The time when I need discipline the most is the time that discipline is the hardest. This will be a lesson that will take me a long time to learn I fear. But that's when it is discipline, isn't it? When you don't want to do something and you do it anyway?
Having a practice, or routine is becoming such a central theme in my life right now. I know it is what I need, but like many things that are good for you - it's not that appealing. Slowly though, it is becoming more so. I missed practice this weekend, Friday from being too hungover, and today from being too tired. It's Derby weekend, there have been visits from out of town friends, parties and all kinds of events. I think it's okay that my practice lapsed. Then I was becoming anxious today about it and thinking that I must practice tomorrow no matter what -- surprise, my body had other plans.

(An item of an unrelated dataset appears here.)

DFT results

With LAK on r2SCAN geometries, we obtain for an In atom (neighbours O at 2.04, 2.09 and 2.30 Å; nearest metal Zn at 3.12 Å; 2.88 Å from the defect) with the most spin in its sphere at an O vacancy holding one H (charge 0; as H on metal; the missing O was bonded to 1 In, 1 Ga and 2 Zn; nearest metals Ga at 1.9 Å, Zn at 2.4 Å, Zn at 2.5 Å, In at 2.9 Å and Ga at 3.4 Å) in a-InGaZnO4 obtained at a quenching rate of 270 K ps⁻¹ (remark: a learned potential made the glass; this form is never the stable one in HSE06) a net s spin on the atom (in its PAW sphere) of 0.208 electrons, a net p spin on the atom (in its PAW sphere) of 0.115 electrons and a net d spin on the atom (in its PAW sphere) of -0.011 electrons.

In Ashtanga yoga a woman's first three days of her cycle are a time of rest. Looks like I'm going to have to take a rest. It also looks like there might be a break in the thunderstorms tomorrow, so I can at least ride my bike to work. I feel sluggish after all of this partying and no exercise.
Here's the great thing though, I am actually craving it now. I miss it, I want it. I haven't felt that way in years! I am thankful for that. I am also thankful for all the wonderful friends that we have here. I have just never felt so surrounded by interesting, kind, creative and smart people as I do here in Louisville. And I'm always reminded of that this time of year. So I'll trade out some discipline for good friends, great food and fun times this weekend. That's okay too. Happy Derby everybody!